The Romance of Travel, Part 2

Thursday, I was in normal old Seattle.  Fourteen hours—just half a day—later, and I’m in, like, this whole ‘nother country on the other side of the globe: the sort of country you read about in books when you were a little kid!  Australia is this slightly unreal place were kangaroos don’t live in zoos but just bounce around loose!  They grow platypuses and koalas and wallaroos here!  And Tasmanian Devils!  The plants are completely different (except for gum tree, we have those in Seattle).  The birds?  They have budgies and cockatoos just flying around down here wild!  And everybody drives on the wrong side of the road and sits on the wrong side of the car to do it!  And the weather is like July in February!  And the sun beating down on you is in the wrong part of the sky!  At night, all the stars are strange, as though you are on another planet!  That’s freakin’ Alpha Centauri up there!  And the Southern Cross!  It’s right there on the Aussie flag, which is by the way, the Not American flag that is flying everywhere I normally see the Stars and Stripes because, you know, I’m in this whole ‘nother country… in a whole ‘nother eastern hemisphere… and a whole ‘nother Southern hemisphere!  I’m in Australia!  You know: where they used to bring prisoners on sailing ships.  It’s the sort of place where you start a novel full of adventure on the high seas!

When I was a kid I was little George Bailey from It’s a Wonderful Life.  The most exciting sounds in the world were plane engines, boat anchors and train whistles—especially the aching and exhilarating train whistles.  I wanted to hit the road and see the great wide world!  And now, thanks be to God, I get a little chance to do it.

But here’s the funny thing: When I come to Australia, people treat me as the exotic one.  I talk funny.  My flat American accent prompts questions about where I’m from and people get all wistful and, well, romantic with that faraway look of the traveler wannabe.  If only they could see the exciting and romantic land of Seattle, with its ferries on Puget Sound and the cool mists over the waters with the snowy peaks of the Olympics jutting up jagged and shell pink in the dawn!  How wonderful to be able to see Mt.
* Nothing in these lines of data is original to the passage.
When an ordered monolayer of the phosphonic acid C11H26NO3P (R-PO(OH)2 → RPO3H* + H*, R = 11-aminoundecyl, H* on a surface anion) on bare ($\bar{1}$11)-oriented monoclinic HfO$_{2}$ surface (2.29 molecules/nm², 1 per cell) is calculated with rev-vdW-DF2 (remark: this kind of calculation missed its lab check; such changes were mostly too negative; protons moved, so the layer isn't quite the equation's product), the change in work function on coating (the step in the vacuum level, with no band bending) is -1.92 eV.
When an ordered monolayer of the carboxylic acid C13H23F3O2 (R-COOH → RCOO* + ½ H2, R = 12,12,12-trifluorododecyl) on bare Mo(110) surface (4.09 molecules/nm², 2 per cell) is calculated with BEEF-vdW on rev-vdW-DF2 geometries (remark: this kind of calculation missed its lab check; such changes were mostly too negative; a carboxylate has bent over, and binds through its carbon too), the change in work function on coating is 0.56 eV.
We ran BEEF-vdW on rev-vdW-DF2 geometries on an ordered monolayer of the phosphonic acid C10H6F17O3P (R-PO(OH)2 → RPO3* + H2, R = 1H,1H,2H,2H-perfluorodecyl) on bare Cu(100) surface (3.16 molecules/nm², 1 per cell) (remark: this kind of calculation missed its lab check; such changes were mostly too negative) and found that its change in work function on coating is 1.87 eV.
When an ordered monolayer of the silanetriol C12H28O3Si (O-H* + R-Si(OH)3 → O-Si(OH)2R* + H2O, R = dodecyl) on (0001)-oriented β-Si$_{3}$N$_{4}$ functionalized with OH (6.0 nm⁻²) and NH (6.0 nm⁻²) (2 molecules/nm², 1 per cell) is calculated with BEEF-vdW on rev-vdW-DF2 geometries (remark: this kind of calculation missed its lab check; such changes were mostly too negative; the silanes aren't cross-linked), the change in work function on coating (the step in the vacuum level, with no band bending) is -1.40 eV.
We ran BEEF-vdW on rev-vdW-DF2 geometries on an ordered monolayer of the thiol C11H25NS (R-SH → RS* + H*, R = 11-aminoundecyl, H* on a surface anion) on bare α-Al2O3(0001) (3.41 molecules per nm², 2 per cell) (remark: this kind of calculation missed its lab check; such changes were mostly too negative) and found that its change in work function on coating (the step in the vacuum level, with no band bending) is 1.41 eV.
When an ordered monolayer of the thiol C12H23F3S (R-SH → RS* + H*, R = 12,12,12-trifluorododecyl, H* on a surface anion) on TiO$_{2}$(101) (anatase, clean surface) (2.58 molecules/nm², 1 per cell) is calculated with BEEF-vdW on rev-vdW-DF2 geometries (remark: this kind of calculation missed its lab check; such changes were mostly too negative; protons moved, so the layer isn't quite the equation's product), the change in work function on coating (the step in the vacuum level, with no band bending) is -0.64 eV.
We ran r2SCAN+rVV10 on rev-vdW-DF2 geometries on an ordered monolayer of the alkyne C10H18 (R-C≡CH → RCC* + ½ H2, R = octyl) on adsorbate-free TiN(100) (4.48 molecules/nm², 2 per cell) (remark: this kind of calculation missed its lab check; such changes were mostly too negative) and found that its change in work function on coating is 0.85 eV.
When an ordered monolayer of the thiol C6H5F9S (R-SH → RS* + H*, R = 1H,1H,2H,2H-perfluorohexyl, H* on a surface anion) on adsorbate-free Cu$_{2}$O(111) (2.15 molecules/nm², 2 per cell) is calculated with BEEF-vdW on rev-vdW-DF2 geometries (remark: this kind of calculation missed its lab check; such changes were mostly too negative; a non-stoichiometric surface may be more stable; includes a rearrangement of the surface), the change in work function on coating (the step in the vacuum level, with no band bending) is -0.16 eV.
When an ordered monolayer of the thiol C4H10S (R-SH → RS* + H*, R = butyl, H* on a surface anion) on bare rutile SnO2(110) (3.11 molecules/nm², 2 per cell) is calculated with r2SCAN+rVV10 on rev-vdW-DF2 geometries (remark: this kind of calculation missed its lab check; sensitive to the slab's thickness; such changes were mostly too negative), the change in work function on coating (the step in the vacuum level, with no band bending) is -1.37 eV.
We ran optB88-vdW on rev-vdW-DF2 geometries on an ordered monolayer of the phosphonic acid C12H27O3P (R-PO(OH)2 → RPO3* + H2, R = dodecyl) on bare Ta(110) (3.72 molecules per nm², 2 per cell) (remark: this kind of calculation missed its lab check; such changes were mostly too negative; noisy by about 0.05 eV) and found that its change in work function on coating is -2.38 eV.
We ran BEEF-vdW on rev-vdW-DF2 geometries on an ordered monolayer of the alcohol C4H10O (R-OH → RO* + H*, R = butyl, H* on a surface anion) on bare (001)-oriented monoclinic WO$_{3}$ surface (3.69 molecules/nm², 2 per cell) (remark: this kind of calculation missed its lab check; such changes were mostly too negative; protons moved, so the layer isn't quite the equation's product) and found that its change in work function on coating (the step in the vacuum level, with no band bending) is -2.02 eV.
We ran r2SCAN+rVV10 on rev-vdW-DF2 geometries on an ordered monolayer of the aminosilane C22H49NSi (O-H* + R-SiMe2(NMe2) → O-SiMe2R* + HNMe2, R = octadecyl) on α-quartz SiO2(0001) with 9.7 geminal silanols per nm² (3.25 molecules per nm², 2 per cell) (remark: this kind of calculation missed its lab check; such changes were mostly too negative) and found that its change in work function on coating (the step in the vacuum level, with no band bending) is -1.23 eV.
We ran BEEF-vdW on rev-vdW-DF2 geometries on an ordered monolayer of the phosphonic acid C11H25O4P (R-PO(OH)2 → RPO3H* + ½ H2, R = 11-hydroxyundecyl) on bare Co(0001) (4.76 molecules per nm², 1 per cell) (remark: this kind of calculation missed its lab check; such changes were mostly too negative) and found that its change in work function on coating is -1.08 eV.
We ran r2SCAN+rVV10 on rev-vdW-DF2 geometries on an ordered monolayer of the phosphonic acid C6H7O3P (R-PO(OH)2 → RPO3H* + ½ H2, R = phenyl) on bare Au(111) surface (3.43 molecules/nm², 1 per cell) (remark: this kind of calculation missed its lab check; such changes were mostly too negative; without the herringbone reconstruction) and found that its change in work function on coating is -0.70 eV.
When an ordered monolayer of the alkyne C12H5F17 (Si-H* + R-C≡CH → Si-CH=CHR*, R = 1H,1H,2H,2H-perfluorodecyl) on H-passivated Si(111) surface with one H per top-layer Si (2.23 molecules/nm², 2 per cell) is calculated with rev-vdW-DF2 (remark: this kind of calculation missed its lab check; such changes were mostly too negative), the change in work function on coating (the step in the vacuum level, with no band bending) is -0.23 eV.
We ran BEEF-vdW on rev-vdW-DF2 geometries on an ordered monolayer of the alkyne C8H6 (R-C≡CH → RCC* + ½ H2, R = phenyl) on bare W(110) (3.54 molecules per nm², 1 per cell) (remark: this kind of calculation missed its lab check; such changes were mostly too negative) and found that its change in work function on coating is -0.87 eV.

We ran r2SCAN+rVV10 on a cluster of 3 Co atoms on a MoSe2 monolayer (remark: this method missed its lab check; reactions weren't searched for, so a lower one may exist) and found that its energy of a form that breaks surface bonds, relative to the lowest intact form is -2.40 eV.
When a 3-atom Ta cluster on bare GaN(10-10) is calculated with r2SCAN+rVV10 (remark: this method missed its lab check; reactions weren't searched for, so a lower one may exist), the energy of a form that breaks surface bonds, relative to the lowest intact form is -1.76 eV.
We ran r2SCAN+rVV10 on a 5-atom W cluster on TiN(111), with a full layer of O in the places of the next N, and H on one O in three (remark: an idealized termination; this method missed its lab check; reactions weren't searched for, so a lower one may exist) and found that its energy of a form that breaks surface bonds, relative to the lowest intact form is -2.44 eV.
When a 6-atom Rh cluster on monolayer 1T-SnS2 is calculated with r2SCAN+rVV10 (remark: this method missed its lab check; reactions weren't searched for, so a lower one may exist), the energy of a form that breaks surface bonds, relative to the lowest intact form is -3.84 eV.
We ran r2SCAN+rVV10 on a cluster of 4 W atoms on a MoTe2 monolayer (remark: this method missed its lab check; reactions weren't searched for, so a lower one may exist) and found that its energy of a form that breaks surface bonds, relative to the lowest intact form is -4.50 eV.
We ran r2SCAN+rVV10 on a 3-atom Al cluster on Ru(0001), with a full layer of H in fcc hollows (remark: this method missed its lab check; reactions weren't searched for, so a lower one may exist) and found that its energy of a form that breaks surface bonds, relative to the lowest intact form is -0.13 eV.
We ran r2SCAN+rVV10 on a 3-atom Ta nanocluster on a single-layer 1T-HfS2 nanosheet (remark: this method missed its lab check; reactions weren't searched for, so a lower one may exist) and found that its energy of a form that breaks surface bonds, relative to the lowest intact form is -1.96 eV.
We ran r2SCAN+rVV10 on a 5-atom Cu cluster on β-Si3N4(0001) with 6.0 Si-H and 6.0 NH per nm² (remark: this method missed its lab check; reactions weren't searched for, so a lower one may exist) and found that its energy of a form that breaks surface bonds, relative to the lowest intact form is -0.30 eV.
We ran r2SCAN+rVV10 on a 4-atom Ir nanocluster on a single-layer 1T-PtSe2 nanosheet (remark: this method missed its lab check; reactions weren't searched for, so a lower one may exist) and found that its energy of a form that breaks surface bonds, relative to the lowest intact form is -3.95 eV.
We ran r2SCAN+rVV10 on a 2-atom Mo cluster on Al(111) (remark: this method missed its lab check; reactions weren't searched for, so a lower one may exist) and found that its energy of a form that breaks surface bonds, relative to the lowest intact form is -0.06 eV.
When Ir cluster with 3 atoms on Cu(100) is calculated with r2SCAN+rVV10 (remark: this method missed its lab check; reactions weren't searched for, so a lower one may exist), the energy of a form that breaks surface bonds, relative to the lowest intact form is -0.28 eV.
When Ti_5 cluster on the clean distorted cubic TaN(100) surface is calculated with DFT-PBEsol (remark: a soft, vacancy-free slab, unlike the real crystal; the same calculation in r2SCAN+rVV10 missed its lab check; reactions weren't searched for, so a lower one may exist), the energy of a form that breaks surface bonds, relative to the lowest intact form is -1.26 eV.
When Ru_2/W2N(001), tetragonal β-Mo2N prototype, unterminated is calculated with DFT-PBEsol (remark: the surface is metastable, as it has a lower form; the same calculation in r2SCAN+rVV10 missed its lab check; reactions weren't searched for, so a lower one may exist), the energy of a form that breaks surface bonds, relative to the lowest intact form is -1.77 eV.
When W_3/α-cristobalite SiO2(101), F coverage 4.9 per nm² is calculated with r2SCAN+rVV10 (remark: this method missed its lab check; reactions weren't searched for, so a lower one may exist), the energy of a form that breaks surface bonds, relative to the lowest intact form is -1.82 eV.
When Cu_3 on Ge(100)-(2×1) fully terminated by H at one H per dimer atom is calculated with r2SCAN+rVV10 (remark: this method missed its lab check; reactions weren't searched for, so a lower one may exist), the energy of a form that breaks surface bonds, relative to the lowest intact form is -0.76 eV.
When a 4-atom Ir cluster on bare β-Mo2N(001) is calculated with DFT-PBEsol (remark: the same calculation in r2SCAN+rVV10 missed its lab check; reactions weren't searched for, so a lower one may exist), the energy of a form that breaks surface bonds, relative to the lowest intact form is -1.53 eV.
We ran r2SCAN+rVV10 on 3-atom Mo cluster on the clean buckled-dimer Si(100)-p(2×2) surface (remark: this method missed its lab check; reactions weren't searched for, so a lower one may exist) and found that its energy of a form that breaks surface bonds, relative to the lowest intact form is -0.09 eV.
We ran r2SCAN+rVV10 on a cluster of 3 Nb atoms on a MoS2 monolayer (remark: this method missed its lab check; reactions weren't searched for, so a lower one may exist) and found that its energy of a form that breaks surface bonds, relative to the lowest intact form is -2.40 eV.
When a 2-atom Mo cluster on bare RuO2(110) is calculated with DFT-PBEsol (remark: the slab's magnetism may be an artefact; the same calculation in r2SCAN+rVV10 missed its lab check; reactions weren't searched for, so a lower one may exist), the energy of a form that breaks surface bonds, relative to the lowest intact form is -3.63 eV.
We ran r2SCAN+rVV10 on Mo cluster with 4 atoms on Ag(111) (remark: this method missed its lab check; reactions weren't searched for, so a lower one may exist) and found that its energy of a form that breaks surface bonds, relative to the lowest intact form is -0.94 eV.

Rainier, or visit the beautiful San Juan Islands, to eat the salmon and hear the stories of the native Americans and the settlers and to see the Museum of Flight and the Science Fiction Museum and walk the waterfront and see Pike Place Market.

How exciting and wonderful it must be to live there!

And I suddenly realize that I live in a wonderful foreign land.  Makes me want to travel there and see it for the first time with new eyes.